This ought to start with a political disclaimer. All my political inclinations are to the left of centre, so I start with a bias. I consistently (and to no avail) voted against Mrs Thatcher through the 80s, and have never voted Conservative in a general election.
Having said that, I have met and know people who are generous, good-spirited, charitable and hospitable people who support all the mainstream political parties. Just because someone holds a particular political viewpoint doesn't automatically make them a nice or nasty person.
But Wednesday's debate in the Commons on foodbanks left me feeling very angry. Several agencies reported that Ian Duncan-Smith quietly left the debate early, the Daily Mirror even posting the footage on its website. What was even more depressing was to read of MPs on the government side laughing and jeering as opposition MPs described situations that their constituents had been through. It's one thing to have a good old political jousting match about policy and even whose fault the recession actually is, but it's quite another to treat real people's distress and pain with derision. What does it say about our politics that such serious issues end up being treated this way? What has it done to people to make them behave in that way?
And that's not all. Esther McVey (IDS's deputy) claimed "The UK has a population of 63 million and 60,000 people are visiting food banks according to the Trussell Trust." (Hansard) The Trussell Trust reported a figure of 346,992 as being helped by foodbanks for their reporting period 2012/13 and that it was rising. Oxfam and Church Action on Poverty estimate the current figure to be over 500,000. None of that takes into account the additional help being given out at community centres, homelessness projects, churches etc. In Morecambe we have a Trussell trust foodbank, but several other centres (including West End Impact, Morecambe Homeless Action, and the Salvation Army) are giving assistance through the week as well.
Surely it's not too much to ask for a minister to get her facts right about the need and usage in a debate that has had some build-up and preparation? Her best defence was that foodbanks started under the last Labour administration. That's true, but it hardly addresses the issue in the present. The recent massive growth in demand should be a major concern for anyone with her portfolio.
"Hardworking families" is the catchphrase of this government - just listen to the next TV/radio interview. They get it into debates on benefits, immigration, tax and anything else they possibly can. What this misses is that many visiting foodbanks are in work - they just can't make ends meet, and those out of work are often struggling to find jobs. You can't just make the simplistic assumption that a job is the solution..
The final issue is that I sense a rise in the view of the 'deserving' and 'undeserving' poor. There is a view around that people use foodbanks and other support to 'subsidise' addictions to drugs or alcohol or to enable them to maintain 'luxuries' like a mobile phone. I am sure that may be true in a small minority of cases. But even if were justifiable to talk about deserving poor, how would a voluntary agency staffed mainly by volunteers start to make that assessment. Doing so would also fundamentally change the nature of the relationship between the agency and the client to one of suspicion and investigation, rather than support and reassurance.

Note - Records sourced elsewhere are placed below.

When V_O–H complex near the a-SiO2/a-InGaZnO4 interface (6.3 Å into the a-InGaZnO4 from interface 2) is calculated with DFT (r2SCAN) (remark: one site in one model; an unsure charge correction; a lower structure may be missing; the passivant doesn't stay bonded at the defect; not checked against measurements), the E_b(H) referenced to H interstitial 6.0 Å inside a-InGaZnO4, bound > 0, E_F = E_V of a-InGaZnO4 is -0.13 eV, the binding energy versus interstitial H 6.0 Å into amorphous InGaZnO4, positive if bound, E_F at the center of the a-InGaZnO4 band gap is -0.13 eV and the binding energy of H relative to interstitial H at 6.0 Å into the amorphous InGaZnO4, positive for bound, E_F at the a-InGaZnO4 CBM is -0.13 eV.

When the reaction Ga* + 3 F* + HCl(g) → Ga vacancy + GaF2Cl(g) + HF(g) at a top Ga atom (originally bonded to 5 F) on amorphous GaF3 model (simulation cell with a 1.39 nm² cross-section parallel to the surface) is calculated with RPBE//r2SCAN+rVV10 (remark: r2SCAN+rVV10 missed its lab check on which materials etch; one site of one small amorphous model), the ΔE_overall per atom removed is 1.29 eV.

When the surface reaction SiHN(C(CH3)(NCH(CH3)2))(CH(CH3)2)(ads) → iPr-AMD(ads) + SiH(ads) on δ-Ni2Si(100) with Ni termination (lattice parameters b < a < c) (iPr-amd: N,N'-diisopropylacetamidinate) is calculated with RPBE//rev-vdW-DF2, the activation energy from the adsorbed reactant is 1.07 eV.

When a Cl atom (in Cl2HOZr; bonded to Zr; accepting an H bond from O; one of 2 alike) of the adsorbed product of the step O-ZrCl3* + H2O → O-ZrCl2(OH)* + HCl (earlier: ZrCl4 binds at O-H and loses Cl as HCl) on amorphous InGaZnO4 with a surface OH density of 6.9 nm⁻² (areal coverage of 0.86 per square nanometer) is calculated with HSE06 ΔSCF on r2SCAN+rVV10 geometries (remark: not checked against measurements; one small patch, and a learned potential made the glass; the surface is metastable, as it has a lower form; the product may have lower forms), the ΔE_B(Cl 2p3/2) relative to Zr-bonded Cl in ZrCl4 gas is -3.08 eV.

When CH3C(O)C(CH)CH2* + O* → CH2C(CH)C(CH2)O* + OH* on Ru(10-11) is calculated with rev-vdW-DF2 (remark: not checked against measurements), the reaction energy for separately adsorbed reactants and products is 0.36 eV.

We ran ωB97M(2) with measured sublimation enthalpies on the reaction Mo(acac)3(g) + 15/2 CH3CH(CH3)OH(g) → Mo(s) + 15/2 CH3C(CH3)O(g) + 2 CH3CHO(g) + 4 CO(g) + 7 CH4(g) (acac: acetylacetonate) (remark: the same calculation in ωB97M-V missed its lab check) and found that its reaction enthalpy ΔH at T = 298 K is 3.32 eV.

When the gas-phase dissociative electron attachment e⁻ + ZnMe(SiH3) → ZnMe⁻ + SiH3 is calculated with CCSD(T)//ωB97X-D3(BJ) (remark: not checked against measurements), the 0 K thermochemical limit for the reaction is 2.17 eV.

We ran DD-r2SCAN on Ti at a substitutional site (Ti(Ge)) in Ge (μ_tot(q = -1) = 1 μB, μ_tot(q = -2) = 2 μB, q = -1 in a metastable atomic configuration) (remark: it has rearranged away from the named sites; a lower state was found; one charge would lose its carrier to a band; this level is far from its measurements) and found that its trap level E_t − E_v (1-/2-) is 0.81 eV and its trap depth E_c − E_t (1-/2-) is -0.11 eV. In the lab, Ge (Fd-3m) shows a defect level below the conduction band of 0.228 eV (for Ti, double acceptor -/2-, substitutional, apparent activation energy, DLTS) and a defect level below the conduction band of 0.228 eV (for Ti, double acceptor, -/2-, substitutional, apparent activation energy, DLTS).

When B at the Σ3 (111)[1-10] symmetric tilt grain boundary (coherent twin) in fcc Ir (interstitial, 1.3 solute atoms per nm²) is calculated with LAK + Landauer transport (remark: the same calculation in r2SCAN missed its lab check on pure metals' clean boundaries; the solute hardly binds there; the solute's site lies off the boundary plane; may not be converged), the segregation-induced change in GB specific resistance is 0.0303 fΩ m², the ASR (area-specific resistance) is 0.130 fΩ m², the mean electron reflectivity is 19.5 % and the Landauer conductance per unit area is 1.498 ×10¹⁵ S/m².

We ran rev-vdW-DF2//r2SCAN+rVV10 on SiH3Cl adsorbed on hydroxylated α-quartz SiO2(0001) with 9.7 geminal OH groups per nm² (associative (non-dissociative) adsorption at 0.70 nm⁻²) (remark: the same calculation in r2SCAN+rVV10 missed its lab check) and found that its adsorbate binding energy E_b (more negative = stronger binding) is -0.25 eV.

We ran RPBE//r2SCAN+rVV10 on the reaction AsH3(g) + CH3* → AsH2* + CH4(g) (exchange with a surface group; the molecule's H atom bonds to the surface group's C atom, and the rest of the molecule stays on the surface) at a surface Al atom on otherwise unpassivated AlAs(110) surface (H* on an As next to the site, 1.36 nm² cell) (remark: not checked against measurements; the barrier may be largely the molecule's release from another site) and found that its E_a from the adsorbed state is 1.66 eV, its apparent activation energy (TS relative to the separated reactants) is 1.38 eV and its reverse barrier height with respect to the products in their adsorbed state is 1.59 eV.

When wurtzite AlN alloyed with Gd at 16.7% of the cation sites ((0001) film, -1% biaxial strain, one Al40Gd8N48 SQS) is calculated with DFT (r2SCAN) (remark: the same calculation in r2SCAN+rVV10 missed its lab check), the piezoelectric coupling coefficient k_t^2 is 5.4 %.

Let's imagine for a minute a very successful young business man. He has a big salary, a top car to keep up with his mates, a maxed-out credit card to keep up with the fashions and trends and a lovely house, using a mortgage at the very limits of what he can afford. One day it all goes wrong, the job ends, the car is repossessed, the house is sold etc. If he turns up at a foodbank, it would be very easy to say that he doesn't deserve the help. After all, he should have been more prudent, saved for a rainy day, been less materialistic, etc. We can think of all kinds of criticisms to offer - no doubt in addition to the ones that he is already heaping upon himself.
But rest assured that if he does turn up, a good support agency won't judge, won't condemn and the humiliation he has already had to accept won't be rubbed in his face. He should find a welcome, some food to get by, hopefully some advice on what he is entitled to and maybe an offer of help on budgeting and also support in trying to find a job.
In other words, he'll find some people with compassion. That's a quality our world is desperately short of, and one which shames those who laughed and jeered at tales of pain and need.